I would like to use slightly different notations. Suppose $h \in U'$ have distinct Hahn-Banach extensions $f$ and $g$. Then $f_1 = \dfrac{f}{||h||}, g_1 = \dfrac{g}{||h||} \in S_{X'}, f_1 \neq g_1$, where $S_{X'}$ is the unit sphere in $X'$. By strict convexity of $X'$,
$$
\bigg|\bigg|\frac{f_1 + g_1}{2}\bigg|\bigg| < 1,
$$
and it follows that $||f + g|| < 2||h||$. However, we have
\begin{align*}
||f + g|| &= \sup_{x \in X, ||x|| = 1} | f(x) + g(x) | \\
&\geq \sup_{x \in U, ||x|| = 1} | f(x) + g(x) | \\
&= 2\sup_{x \in U, ||x|| = 1} |h(x)|\\
&= 2||h||,
\end{align*}
a contradiction.
Alright, I think that the following proof works but I am by no means an expert in linear functional analysis so please consider this carefully and decide if it is convincing to you.

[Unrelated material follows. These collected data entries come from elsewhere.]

S -4.77 15.575 10.686
S -1.588 15.568 10.7
S 1.591 15.568 10.698
S 4.773 15.576 10.682
S 7.954 15.618 10.669
Sn -0.008 1.837 11.458

A slab (Mo36S71Sn, charge +2), relaxed in HSE06:
108
Lattice="18.902 0 0 -9.451 16.3696 0 0 0 19" pbc="T T F"
S 0.009 1.814 7.357
S 3.146 1.847 7.421
S 15.736 1.832 7.412
S 1.604 4.532 7.423
S -1.594 4.554 7.412
S -7.903 15.45 7.421
S 7.903 15.442 7.423
S 6.299 1.83 7.473
S 9.451 1.827 7.482
S 12.604 1.834 7.479
S 4.733 4.554 7.48
S 7.878 4.553 7.488
S 11.023 4.552 7.489
S 14.167 4.553 7.48
S -3.162 7.266 7.48
S 0.006 7.275 7.463
S 3.163 7.265 7.481
S 6.306 7.275 7.491
S 9.45 7.276 7.494
S 12.596 7.276 7.49
S -4.732 9.999 7.483
S -1.578 9.998 7.473
S 1.583 9.999 7.474
S 4.735 9.998 7.486
S 7.879 9.999 7.491
S 11.023 10 7.489
S -6.311 12.728 7.474
S -3.154 12.729 7.471
S 0.002 12.73 7.472
S 3.157 12.727 7.474
S 6.316 12.726 7.481
S 9.449 12.723 7.48
S -4.729 15.462 7.457
S -1.574 15.465 7.47
S 1.579 15.465 7.472
S 4.728 15.454 7.462
Mo -0.006 0.047 8.933
Mo -1.535 2.705 8.885
Mo 1.531 2.709 8.933
Mo 3.114 0.021 8.973
Mo 6.291 0.007 9.013
Mo 9.452 0.003 9.023
Mo 12.614 0.007 9.017
Mo 15.79 0.011 8.976
Mo 4.709 2.731 9.016
Mo 7.871 2.731 9.032
Mo 11.029 2.732 9.035
Mo 14.193 2.737 9.022
Mo 0.01 5.418 8.977
Mo 3.147 5.438 9.027
Mo 15.752 5.437 9.023
Mo 6.301 5.456 9.038
Mo 9.45 5.457 9.042
Mo 12.599 5.458 9.04
Mo -1.575 8.17 9.018
Mo 1.58 8.174 9.02
Mo 4.728 8.179 9.037
Mo 7.877 8.185 9.044
Mo 11.025 8.185 9.042
Mo 14.175 8.18 9.036
Mo -3.153 10.91 9.023
Mo 0.002 10.907 9.019
Mo 3.155 10.91 9.027
Mo 6.307 10.914 9.037
Mo 9.452 10.913 9.039
Mo 12.597 10.916 9.032
Mo -4.736 13.647 9.013
Mo -1.578 13.643 9.017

Without loss of generality, we can take $W \subset H$ to be a closed linear subspace of $H$ since any continuous map on $W$ can be uniquely extended to $\overline W$ by density.
Since $W$ is closed, it is itself a Hilbert space and so by the Riesz representation theorem, there is $x_f \in W$ such that $$f(w) = \langle w, x_f \rangle, \,\,\,\, \forall w \in W.$$ Using this, we can define and extension of$f$ to $H$. Indeed, define $$F(h) := \langle h, x_f \rangle, \,\,\,\, \forall h \in H$$ and certainly $F$ is a linear extension of $f$ and we will have $$\|F \|_{H'} = \|x_f \|_H = \|f \|_{W'}.$$
Now let $G \in H'$ be another linear extension of $f$ to $H$ guaranteed by the Hanh-Banach theorem. Applying the Riesz Representation Theorem to $G$, we find $x_G \in H$ such that $$G(h) = \langle h, x_G \rangle, \,\,\,\,\, \forall h \in H$$ and since both theorems preserve norms, we have $$\|f\|_{W'} = \|G \|_{H'} = \|x_G\|_H.$$
Now since $F,G$ both extend $f$, they agree on $W$: $$F(w) = G(w) \,\,\, \Longleftrightarrow \langle w, x_f - x_G \rangle =0, \,\,\,\,\, \forall w \in W.$$ In particular, since $x_f \in W$, this shows that $x_f$ and $x_f - x_G$ are orthogonal. Then using our norm equalities and the Pythagorean theorem, we have $$\|x_f\|_H = \|f\|_{W'} = \|G\|_{H'} = \|x_G\|_{H} = \|x_f +(x_G - x_f)\|_H = \sqrt{\|x_f\|^2_H + \|x_f - x_G\|_H^2}.$$ This is possible iff $\|x_f - x_G \|_H = 0$ and so we conclude that $x_f = x_G$ which implies that $F = G$. Thus any extension of $f$ is equal to $F$.
Best Answer
Using your notation, let $P$ be the orthogonal projection onto $G$. Then, for $x\in G$, $$ (x,y)=(x,z)=(Px,z)=(x,Pz). $$ So $(x, y-Pz)=0$ for all $x\in G$, implying that $y=Pz$. You also have that $\|y\|=\|h\|=\|g\|=\|z\|$. So $\|Pz\|=\|z\|$, which implies that $z\in G$, and so $z=y$.